A filter that manages the storage of models and data in a BaseStorage type.

This class extends BaseFilter to provide caching capabilities for both the filter model and the processed data. It allows for efficient reuse of previously computed results and trained models.

Key Features
  • Caches both filter models and processed data
  • Supports various storage backends through BaseStorage
  • Allows for overwriting existing cached data
  • Provides methods for managing the cache
Usage

The Cached filter can be used to wrap any BaseFilter, providing caching capabilities:

from framework3.storage import LocalStorage
from framework3.container import Container
from your_custom_filter import CustomFilter

# Configure storage
Container.storage = LocalStorage(storage_path='cache')

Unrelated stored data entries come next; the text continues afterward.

Relaxed structures: In2SbBi

The amount of Sn in In2SbBi was varied, by putting it in place of one Sb atom in cells of 32 and 16 atoms. In each cell the atoms and the lattice relaxed.

In2SbBi (P4mm), relaxed in PBE (GPAW):
{"group": "P4mm", "cell": {"a": 4.913, "c": 4.991}, "sites": [["Bi", "1b", 0.5, 0.5, 0.3809], ["In", "2c", 0, 0.5, 0.9951], ["Sb", "1a", 0, 0, 0.629]]}

Sn substituting for Sb in In2SbBi (P4mm), 12.5% Sn, relaxed in PBE (GPAW):
{"group": "I4mm", "cell": {"a": 9.857, "c": 19.744}, "sites": [["Bi", "8c", 0.2481, 0.2481, 0.0973], ["Bi", "8c", 0.2499, 0.2499, 0.3471], ["In", "8d", 0, 0.2432, 0.2469], ["In", "8d", 0, 0.2499, 0.9979], ["In", "8d", 0, 0.2523, 0.5002], ["In", "8d", 0, 0.2526, 0.7501], ["Sb", "2a", 0, 0, 0.4083], ["Sb", "2a", 0, 0, 0.6605], ["Sb", "2a", 0, 0, 0.9045], ["Sb", "4b", 0, 0.5, 0.1579], ["Sb", "4b", 0, 0.5, 0.4063], ["Sn", "2a", 0, 0, 0.1405]]}

Sn substituting for Sb in In2SbBi (P4mm), 25% Sn, relaxed in PBE (GPAW):
{"group": "I4mm", "cell": {"a": 9.831, "c": 9.885}, "sites": [["Bi", "8c", 0.2428, 0.2428, 0.8013], ["In", "8d", 0, 0.2482, 0.4983], ["In", "8d", 0, 0.2513, 0.006], ["Sb", "2a", 0, 0, 0.1857], ["Sb", "4b", 0, 0.5, 0.1904], ["Sn", "2a", 0, 0, 0.7112]]}

Relaxed structures: Au3In5Sb

Films of Au3In5Sb were cut with (010) or (100) faces. Each has the bulk's composition, and bare surfaces. Indices refer to the conventional cell of the ordered crystal (Imm2). The in-plane lattice was held at the bulk's, and all atoms relaxed.

Au3In5Sb (Imm2), relaxed in PBEsol (VASP):
{"group": "Imm2", "cell": {"a": 4.634, "b": 13.95, "c": 6.599}, "sites": [["Au", "2b", 0, 0.5, 0.0007], ["Au", "4d", 0, 0.1666, 0.9993], ["In", "2a", 0, 0, 0.2502], ["In", "4d", 0, 0.3284, 0.2501], ["In", "4d", 0, 0.3345, 0.75], ["Sb", "2a", 0, 0, 0.7502]]}

The (010) surface of Au3In5Sb (Imm2), 13.9 Å film, relaxed in r2SCAN (VASP):
18
Lattice="4.665 0 0 0 6.6457 0 0 0 24.7618" pbc="T T F"
In 0 5.001 6.237
In 0 1.561 6.395
Au 2.333 3.216 6.613
Sb 2.333 5.01 8.771
Au 0 0.016 8.947
In 2.333 1.619 8.89
In 0 1.723 11.222
Au 2.333 3.389 11.157
In 0 5.049 11.298
In 2.333 1.726 13.464
In 2.333 5.046 13.54
Au 0 0.066 13.605
Au 2.333 3.339 15.815
In 0 4.942 15.872
Sb 0 1.687 15.991
Au 0 6.538 18.149
In 2.333 4.884 18.367
In 2.333 1.678 18.525

The (010) surface of Au3In5Sb (Imm2), 13.9 Å film, relaxed in PBEsol (VASP):
18
Lattice="4.6342 0 0 0 6.5992 0 0 0 24.7618" pbc="T T F"
In 0 4.972 6.308
In 0 1.574 6.446
Au 2.317 3.221 6.636
Sb 2.317 4.964 8.814
In 2.317 1.61 8.898
Au 0 0 8.951
In 0 1.695 11.221
Au 2.317 3.354 11.167
In 0 5.007 11.301
In 2.317 1.707 13.461
In 2.317 4.995 13.541
Au 0 0.055 13.595
Au 2.317 3.3 15.811
Sb 0 1.664 15.948
In 0 4.909 15.863
Au 0 6.52 18.126
In 2.317 4.873 18.316
In 2.317 1.672 18.454

The (100) surface of Au3In5Sb (Imm2), 9.3 Å film, relaxed in r2SCAN (VASP):
36
Lattice="14.0377 0 0 0 6.6457 0 0 0 19.952" pbc="T T F"
In 2.384 1.677 6.242
In 11.654 1.677 6.242
In 7.019 1.572 6.355
In 2.3 5.039 6.405
In 11.738 5.039 6.405
Au 0 3.405 6.549
Sb 7.019 5.061 6.457
Au 4.733 3.324 6.614
Au 9.305 3.324 6.614
Sb 0 1.619 8.725
In 4.676 1.585 8.778
In 9.362 1.585 8.778
In 4.64 5.007 8.81
In 9.398 5.007 8.81
In 0 5.011 8.867
Au 2.335 6.632 8.879
Au 7.019 6.584 8.888
Au 11.702 6.632 8.879
In 2.379 1.684 11.142
In 7.019 1.688 11.085
In 11.658 1.684 11.142
Au 0 3.261 11.064
Au 4.684 3.309 11.073
Au 9.354 3.309 11.073
In 2.343 4.908 11.174
Sb 7.019 4.942 11.227
In 11.695 4.908 11.174
Au 2.286 0.001 13.338
Au 11.752 0.001 13.338
Au 7.019 0.082 13.403
Sb 0 1.738 13.495
In 4.719 1.716 13.547
In 9.319 1.716 13.547
In 0 4.895 13.597
In 4.635 5 13.71
In 9.403 5 13.71

The (100) surface of Au3In5Sb (Imm2), 9.3 Å film, relaxed in PBEsol (VASP):
36
Lattice="13.9489 0 0 0 6.5992 0 0 0 19.952" pbc="T T F"
In 2.359 1.666 6.323
In 11.59 1.666 6.323
In 6.974 1.584 6.377
In 2.288 4.987 6.431
In 11.661 4.987 6.431
Sb 6.974 5.009 6.455
Au 4.697 3.317 6.61
Au 9.252 3.317 6.61
Au 0 3.352 6.56
Sb 0 1.615 8.761
In 4.654 1.588 8.779
In 9.295 1.588 8.779
In 4.603 4.972 8.814
In 9.346 4.972 8.814
In 0 4.956 8.87
Au 6.974 6.531 8.861
Au 2.313 6.593 8.877
Au 11.636 6.593 8.877
In 2.371 1.673 11.138
In 6.974 1.657 11.082
In 11.578 1.673 11.138
Au 0 3.231 11.091
Au 4.661 3.293 11.075
Au 9.288 3.293 11.075
In 2.321 4.888 11.173
Sb 6.974 4.915 11.191
In 11.628 4.888 11.173
Au 2.277 0.017 13.342
Au 11.672 0.017 13.342
Au 6.974 0.052 13.392
Sb 0 1.709 13.497
In 4.687 1.687 13.521
In 9.262 1.687 13.521
In 0 4.883 13.575
In 4.615 4.966 13.629
In 9.333 4.966 13.629

Relaxed surfaces of TiGeSi (C2/c)

Miller indices refer to the conventional cell with roughly a = 4.8 Å, b = 8.3 Å, c = 4.9 Å, beta = 119.4°. A slab's termination, or an adsorbate's site, needn't be the most stable one. Unless it was free, the lattice is the bulk crystal's, which may come from another functional.

A (11-1) slab (8 Ge, 8 Si and 8 Ti atoms), relaxed in LDA:
24
Lattice="4.802 0 0 1.2213 4.7605 0 0 0 29.3739" pbc="T T F"
Ge 3.707 3.115 7.57
Si 1.169 0.363 8.316
Ti 1.24 2.855 8.611
Ti 3.616 0.887 9.413
Si 3.634 3.423 9.972
Ge 1.271 1.504 10.756
Ge 1.238 4.065 11.083
Si 3.689 2.078 12.041
Ti 3.655 4.641 12.338
Ti 1.269 2.722 13.273
Si 4.843 0.496 13.622
Ge 3.699 3.324 14.516
Ge 2.451 1.111 14.858
Si 1.308 3.94 15.752
Ti 4.881 1.713 16.101
Ti 3.717 4.555 17.036
Si 2.462 2.357 17.333
Ge 0.11 0.371 18.291
Ge 4.88 2.932 18.618
Si 2.516 1.012 19.402
Ti 2.535 3.548 19.961
Ti 4.91 1.58 20.762
Si 4.981 4.073 21.058
Ge 2.443 1.321 21.804

A (010) slab (8 Ge, 8 Si and 8 Ti atoms), relaxed in LDA:
24
Lattice="4.8356 0 0 -2.4101 4.2744 0 0 0 30.5624" pbc="T T F"
Ge -1.808 3.206 7.44
Ti -0.603 1.069 8.114
Si 0.61 3.206 8.713
Si 1.815 1.069 9.173
Ti -1.808 3.206 10.147
Ge -0.603 1.069 10.784
Ge 0.61 3.206 11.475
Ti 1.815 1.069 12.135
Si -1.808 3.206 12.892
Si -0.603 1.069 13.53
Ti 0.61 3.206 14.249
Ge 1.815 1.069 14.906
Ge -1.808 3.206 15.657
Ti -0.603 1.069 16.313
Si 0.61 3.206 17.032
Si 1.815 1.069 17.67
Ti -1.808 3.206 18.428
Ge -0.603 1.069 19.088
Ge 0.61 3.206 19.778
Ti 1.815 1.069 20.416
Si -1.808 3.206 21.389
Si -0.603 1.069 21.85
Ti 0.61 3.206 22.448
Ge 1.815 1.069 23.122

A (130) slab (10 Ge, 10 Si and 10 Ti atoms), relaxed in LDA:
30
Lattice="4.9071 0 0 -1.3446 7.5588 0 0 0 24.5353" pbc="T T F"
Ge 1.027 6.285 7.28
Si 3.605 1.081 7.48
Ti -0.071 3.577 7.498
Ge 2.363 4.084 7.794
Si 1.141 1.345 7.926
Ti 3.528 6.462 8.014
Ge 3.584 2.589 9.642
Ti 2.41 0.045 9.707
Si -0.054 5.133 9.688
Ge -0.045 0.426 10.246
Ti 1.143 2.939 10.197
Si 2.37 5.434 10.174
Si 2.412 1.584 11.992
Ti 3.611 4.086 11.956
Ge -0.128 6.623 12.028
Si -0.037 1.937 12.543
Ge 1.158 4.457 12.507
Ti 2.327 6.993 12.58
Ti 1.232 0.582 14.338
Ge 2.42 3.095 14.289
Si 3.567 5.645 14.361
Ti -0.036 3.476 14.828
Si 1.084 5.947 14.847
Ge 3.698 0.932 14.894
Ti 2.409 4.618 16.522
Si 1.234 2.176 16.609
Ge 3.575 6.996 16.741
Ti 1.101 7.502 17.037
Si 3.677 2.44 17.055
Ge 0.003 4.794 17.255

A (13-1) slab (10 Ge, 10 Si and 10 Ti atoms), relaxed in LDA:
30
Lattice="4.9147 0 0 1.3349 7.5506 0 0 0 24.5706" pbc="T T F"
Ge 4.48 7.02 7.245
Ti 1.864 2.134 7.489
Si 5.63 4.591 7.465
Si 4.323 2.551 7.949
Ge 2.008 7.453 7.93
Ti 3.149 4.921 8.025
Si 3.085 0.993 9.586
Ge 1.873 3.571 9.732
Ti 5.635 6.11 9.696
Ti 0.628 1.416 10.214
Ge 4.341 3.962 10.273
Si 3.173 6.494 10.263
Ge 4.285 0.067 11.975
Ti 3.084 2.584 11.997
Si 1.905 5.105 11.981
Ge 1.823 0.456 12.595
Si 0.623 2.969 12.59
Ti 4.359 5.489 12.573
Si 4.27 1.579 14.308
Ge 3.102 4.111 14.297
Ti 1.9 6.657 14.357
Ge 5.57 4.503 14.839
Ti 1.807 1.964 14.875
Si 4.357 7.081 14.984
Ti 4.294 3.152 16.546
Ge 0.52 0.621 16.64
Si 3.12 5.522 16.622
Si 1.812 3.483 17.106
Ti 5.579 5.94 17.081
Ge 2.963 1.054 17.326

Relaxed structures: AlB3N4

In AlB3N4, every Al atom was replaced by Sc, In or Sb. Each began in the structure of AlB3N4, and the atoms and the lattice relaxed within its symmetry.

AlB3N4 (Imm2), unstable to distortion according to a learned potential, relaxed in LDA (SIESTA):
{"group": "Imm2", "cell": {"a": 2.628, "b": 12.534, "c": 4.68}, "sites": [["Al", "2b", 0, 0.5, 0.0273], ["B", "2a", 0, 0, 0.0218], ["B", "4d", 0, 0.2494, 0.9788], ["N", "2a", 0, 0, 0.3142], ["N", "2b", 0, 0.5, 0.3872], ["N", "4d", 0, 0.2488, 0.646]]}

ScB3N4 (Imm2), unstable to distortion according to a learned potential, relaxed in LDA (SIESTA):
{"group": "Imm2", "cell": {"a": 2.653, "b": 11.622, "c": 5.019}, "sites": [["B", "2a", 0, 0, 0.0332], ["B", "4d", 0, 0.2492, 0.9683], ["N", "2a", 0, 0, 0.305], ["N", "2b", 0, 0.5, 0.4202], ["N", "4d", 0, 0.2449, 0.6282], ["Sc", "2b", 0, 0.5, 0.0484]]}

InB3N4 (Imm2), unstable to distortion according to a learned potential, relaxed in LDA (SIESTA):
{"group": "Imm2", "cell": {"a": 2.69, "b": 12.528, "c": 5.055}, "sites": [["B", "2a", 0, 0, 0.0144], ["B", "4d", 0, 0.2493, 0.9882], ["In", "2b", 0, 0.5, 0.0351], ["N", "2a", 0, 0, 0.2782], ["N", "2b", 0, 0.5, 0.404], ["N", "4d", 0, 0.2483, 0.6459]]}

SbB3N4 (Imm2), unstable to distortion according to a learned potential, relaxed in r2SCAN+D3(BJ) (VASP):
{"group": "Imm2", "cell": {"a": 2.623, "b": 13.096, "c": 6.125}, "sites": [["B", "2a", 0, 0, 0.8516], ["B", "4d", 0, 0.2602, 0.2357], ["N", "2a", 0, 0, 0.0851], ["N", "2b", 0, 0.5, 0.2419], ["N", "4d", 0, 0.2431, 0.7368], ["Sb", "2b", 0, 0.5, 0.8763]]}

SbB3N4 (Imm2), held on the lattice of AlB3N4, relaxed in r2SCAN+D3(BJ) (VASP):
{"group": "Imm2", "cell": {"a": 2.631, "b": 13.363, "c": 4.689}, "sites": [["B", "2a", 0, 0, 0.9278], ["B", "4d", 0, 0.2533, 0.0557], ["N", "2a", 0, 0, 0.1997], ["N", "2b", 0, 0.5, 0.3507], ["N", "4d", 0, 0.2502, 0.7235], ["Sb", "2b", 0, 0.5, 0.9633]]}

SbB3N4 (Imm2), held on the lattice of AlB3N4, relaxed in LDA (SIESTA):
{"group": "Imm2", "cell": {"a": 2.628, "b": 12.533, "c": 4.68}, "sites": [["B", "2a", 0, 0, 0.0576], ["B", "4d", 0, 0.2555, 0.9605], ["N", "2a", 0, 0, 0.7837], ["N", "2b", 0, 0.5, 0.633], ["N", "4d", 0, 0.2494, 0.2918], ["Sb", "2b", 0, 0.5, 0.0212]]}

Relaxed structures: I-42d CuInSe2(110) on F-43m InP(110)

1 cell of CuInSe2(110) on 2 of InP(110), with [1-1-1] along [1-1-2]; the film is strained by +1.7% and +1.4% in the plane and −1.3% along its normal. The learned potential PET-MAD placed the film on the substrate, for up to three pairs of terminations. DFT then relaxed up to 6 Å on each side of the interface, with the rest of the substrate held and the rest of the film rigid, and the same atoms of each slab alone.

The interface (11 Cu, 33 In, 22 P and 22 Se atoms), relaxed in r2SCAN+rVV10:
88
Lattice="4.162 5.886 0 -4.162 5.886 0 0 0 57.6" pbc="T T F"
P -2.083 4.235 7.087
P 2.079 4.235 7.087
In -0.003 5.468 7.748
In -0.003 11.354 7.748
In -2.079 8.816 9.307
In 2.084 8.816 9.307
P 0.002 1.466 9.407
P 0.002 7.352 9.407
P -2.08 4.383 11.441
P 2.082 4.383 11.441
In 0.002 5.865 11.501
In 0.002 11.752 11.501
P 0 1.472 13.547
In -2.081 2.943 13.547
In 2.081 2.943 13.547
P 0 7.358 13.547
In 0 0 15.628
P -2.081 4.415 15.628
P 2.081 4.415 15.628
In 0 5.886 15.628
P 0 1.472 17.709
In -2.081 2.943 17.709
In 2.081 2.943 17.709
P 0 7.358 17.709
In 0 0 19.79
P -2.081 4.415 19.79
P 2.081 4.415 19.79
In 0 5.886 19.79
P 0 1.472 21.872
In -2.081 2.943 21.872
In 2.081 2.943 21.872
P 0 7.358 21.872
P -2.082 4.419 23.944
In 0.005 5.886 23.949
In 4.154 5.881 23.941
P 2.078 4.405 23.959
P 0.008 1.482 26.014
P -0.014 7.356 26.031
In 2.072 8.806 26.001
In 2.083 2.979 26.084
In 4.079 5.778 27.986
P -2.079 4.424 28.073
In 0.074 5.822 28.061
P 2.072 4.293 28.248
Cu -1.995 8.852 30.032
Se 0.119 1.53 30.132
In 1.995 8.813 30.102
Se -0.127 7.303 30.255
Se 1.937 4.359 32.038
Cu -0.013 5.806 32.148
In -0.028 11.659 32.204
Se -1.974 4.37 32.283
Se 0.102 7.306 34.052
In -2.096 8.743 34.179
Cu 2.05 8.747 34.175
Se -0.148 1.433 34.303
Se -2.223 4.367 36.072
In -0.019 5.806 36.192
Cu -0.021 11.692 36.193
Se 2.184 4.366 36.315
Se 0.104 1.424 38.089
Cu -2.101 8.75 38.213
In 2.062 8.748 38.212
Se -0.143 7.309 38.332
Se 1.939 4.367 40.11
Cu -0.021 5.806 40.23
In -0.019 11.692 40.23
Se -1.978 4.366 40.353
Se 0.104 7.31 42.127
In -2.1 8.748 42.25
Cu 2.062 8.75 42.251
Se -0.143 1.423 42.37
Se -2.223 4.367 44.148
In -0.019 5.806 44.267
Cu -0.021 11.692 44.268
Se 2.184 4.366 44.391
Se 0.104 1.421 46.153
Cu -2.112 8.761 46.326
In 2.09 8.767 46.295
Se -0.128 7.341 46.398
Se 1.845 4.45 48.169
In -0.073 11.649 48.282
Se -1.963 4.444 48.395
Cu -0.07 6.067 48.465
In -1.967 8.272 49.683
Cu 2.027 8.362 49.692
Se -0.101 1.397 50.384
Se 0.159 7.231 50.53

The strained slab of I-42d CuInSe2(110) alone (11 Cu, 11 In and 22 Se atoms), relaxed in r2SCAN+rVV10:
44
Lattice="4.162 5.886 0 -4.162 5.886 0 0 0 34.56" pbc="T T F"
Se -0.216 7.239 6.987
Se 0.056 1.416 7.125
In 1.914 8.277 7.817
Cu -2.081 8.365 7.81
Cu 0.033 6.052 9.033
Se 1.923 4.443 9.115
In 0.03 11.66 9.222
Se -1.889 4.45 9.342
Se 0.091 7.34 11.105
In 2.035 2.879 11.219
Cu 2.072 8.768 11.186
Se -0.147 1.421 11.355
Se -2.224 4.369 13.122
In -0.02 5.809 13.242
Cu -0.022 11.694 13.242
Se 2.183 4.369 13.365
Se 0.103 1.426 15.139
Cu -2.102 8.752 15.263
In 2.061 8.751 15.262
Se -0.144 7.311 15.382
Se 1.938 4.369 17.16
Cu -0.022 5.809 17.28
In -0.02 11.694 17.28
Se -1.979 4.369 17.403
Se 0.103 7.312 19.177
In -2.101 8.751 19.3
Cu 2.06 8.752 19.301
Se -0.144 1.425 19.42
Se -2.224 4.369 21.198
In -0.02 5.809 21.317
Cu -0.022 11.694 21.318
Se 2.183 4.369 21.441
Se 0.103 1.423 23.203
In 2.089 8.769 23.345
Se -0.129 7.343 23.448
Cu -2.113 8.763 23.376
Se 1.844 4.452 25.219
In -0.074 11.651 25.331
Se -1.964 4.446 25.445
Cu -0.071 6.069 25.515
In -1.968 8.274 26.733
Cu 2.026 8.364 26.742
Se -0.102 1.399 27.434
Se 0.158 7.233 27.58
Relaxed structures: Ti3Al5

Biaxial strain was applied to Ti3Al5 in the (010) plane. Positive strain is tensile. The atoms and the rest of the lattice relaxed, so that the only stress is the imposed one.

Ti3Al5 (Pmmm), +1% biaxial strain in the (010) plane, relaxed in PBEsol (Quantum ESPRESSO):
{"group": "Pmmm", "cell": {"a": 3.921, "b": 3.967, "c": 8.136}, "sites": [["Al", "1a", 0, 0, 0], ["Al", "1c", 0, 0, 0.5], ["Al", "1h", 0.5, 0.5, 0.5], ["Al", "2s", 0.5, 0, 0.2414], ["Ti", "1f", 0.5, 0.5, 0], ["Ti", "2r", 0, 0.5, 0.2651]]}

Ti3Al5 (Pmmm), +2% biaxial strain in the (010) plane, relaxed in PBEsol (Quantum ESPRESSO):
{"group": "Pmmm", "cell": {"a": 3.938, "b": 3.96, "c": 8.216}, "sites": [["Al", "1a", 0, 0, 0], ["Al", "1c", 0, 0, 0.5], ["Al", "1h", 0.5, 0.5, 0.5], ["Al", "2r", 0, 0.5, 0.2411], ["Ti", "1f", 0.5, 0.5, 0], ["Ti", "2s", 0.5, 0, 0.2653]]}

Ti3Al5 (Pmmm), +3% biaxial strain in the (010) plane, relaxed in PBEsol (Quantum ESPRESSO):
{"group": "Pmmm", "cell": {"a": 3.907, "b": 3.998, "c": 8.297}, "sites": [["Al", "1a", 0, 0, 0], ["Al", "1c", 0, 0, 0.5], ["Al", "1h", 0.5, 0.5, 0.5], ["Al", "2r", 0, 0.5, 0.2409], ["Ti", "1f", 0.5, 0.5, 0], ["Ti", "2s", 0.5, 0, 0.2654]]}

Ti3Al5 (Pmmm), +3% biaxial strain in the (010) plane, other dimensions held, relaxed in PBEsol (Quantum ESPRESSO):
{"group": "Pmmm", "cell": {"a": 3.998, "b": 3.998, "c": 8.297}, "sites": [["Al", "1a", 0, 0, 0], ["Al", "1c", 0, 0, 0.5], ["Al", "1h", 0.5, 0.5, 0.5], ["Al", "2r", 0, 0.5, 0.2401], ["Ti", "1f", 0.5, 0.5, 0], ["Ti", "2s", 0.5, 0, 0.2655]]}

Relaxed structures from a DFT study of a free-standing (0001) film of 5 cation layers cut from α (corundum, R-3c) Ga2O3; indexed on a 5.0 × 5.0 × 13.4 Å cell, bare

They can include metastable forms, forms that only their symmetry keeps from distorting, and reference structures, such as a clean host or a free molecule. Many lattices were held, and may come from another functional. Learned potentials proposed many of the starting structures, and made any amorphous part.

A film (10 Ga and 15 O atoms), relaxed in r2SCAN+rVV10:
25
Lattice="4.9907 0 0 2.4954 4.3221 0 0 0 23.2" pbc="T T F"
Ga 2.497 4.32 7.012
O 1.776 0.061 7.104
O 4.051 1.503 7.104
O 1.664 2.752 7.104
Ga 4.992 2.88 7.997
Ga 2.497 1.439 8.345
O 5.768 1.546 9.346
O 3.449 2.876 9.346
O 5.76 4.219 9.346
Ga 2.497 4.321 10.208
Ga 4.992 2.881 10.77
O 1.519 0 11.6
O 4.234 1.314 11.6
O 1.738 3.008 11.6
Ga 2.497 1.441 12.43
Ga 0.002 0 12.992
O 3.266 0.103 13.854
O 0.954 1.445 13.854
O 3.273 2.776 13.854
Ga 4.994 2.882 14.854
Ga 2.499 1.442 15.204
O 4.161 1.569 16.096
O 6.547 2.818 16.096
O 4.273 4.26 16.096
Ga 0.003 0.001 16.188
Relaxed structures: bilayer WSe2

The layers stand free in vacuum.

One layer alone (2 Se and 1 W atoms), relaxed in r2SCAN+rVV10:
3
Lattice="3.2994 0 0 -1.6497 2.8573 0 0 0 25.92" pbc="T T F"
Se 0 1.905 14.589
W 1.65 0.952 16.254
Se 0 1.905 17.918

Relaxed structures: MgCu3O4

Hydrostatic pressure was applied to MgCu3O4. The atoms and the lattice relaxed at each pressure.

MgCu3O4 (P-43m), at 4 GPa, spin-polarized, relaxed in PBE (Quantum ESPRESSO):
{"group": "P-43m", "cell": {"a": 4.516}, "sites": [["Cu", "3c", 0, 0.5, 0.5], ["Mg", "1a", 0, 0, 0], ["O", "4e", 0.2511, 0.2511, 0.7489]]}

# Create a custom filter and wrap it with Cached
custom_filter = CustomFilter()
cached_filter = Cached(
    filter=custom_filter,
    cache_data=True,
    cache_filter=True,
    overwrite=False
)

# Use the cached filter
X = XYData(_hash='input_data', _path='/datasets', _value=input_data)
y = XYData(_hash='target_data', _path='/datasets', _value=target_data)

cached_filter.fit(X, y)
predictions = cached_filter.predict(X)

# Clear the cache if needed
cached_filter.clear_cache()

Parameters:

Name Type Description Default
filter BaseFilter

The underlying filter to be cached.

required
cache_data bool

Whether to cache the processed data.

True
cache_filter bool

Whether to cache the trained filter.

True
overwrite bool

Whether to overwrite existing cached data/models.

False
storage BaseStorage | None

The storage backend for caching.

None

Attributes:

Name Type Description
filter BaseFilter

The underlying filter being cached.

cache_data bool

Flag indicating whether to cache processed data.

cache_filter bool

Flag indicating whether to cache the trained filter.

overwrite bool

Flag indicating whether to overwrite existing cached data/models.

_storage BaseStorage

The storage backend used for caching.

_lambda_filter Callable[..., BaseFilter] | None

Lambda function for lazy loading of cached filter.

Methods:

Name Description
init

Initialize the cached filter.

fit

XYData, y: Optional[XYData]): Fit the filter to the input data, caching the model if necessary.

predict

XYData) -> XYData: Make predictions using the filter, caching the results if necessary.

clear_cache

Clear the cache in the storage.

Note

The caching behavior can be customized by adjusting the cache_data, cache_filter, and overwrite parameters. The storage backend can be changed by providing a different BaseStorage implementation.

Source code in framework3/plugins/filters/cache/cached_filter.py
@Container.bind()
class Cached(BaseFilter):
    """
    A filter that manages the storage of models and data in a BaseStorage type.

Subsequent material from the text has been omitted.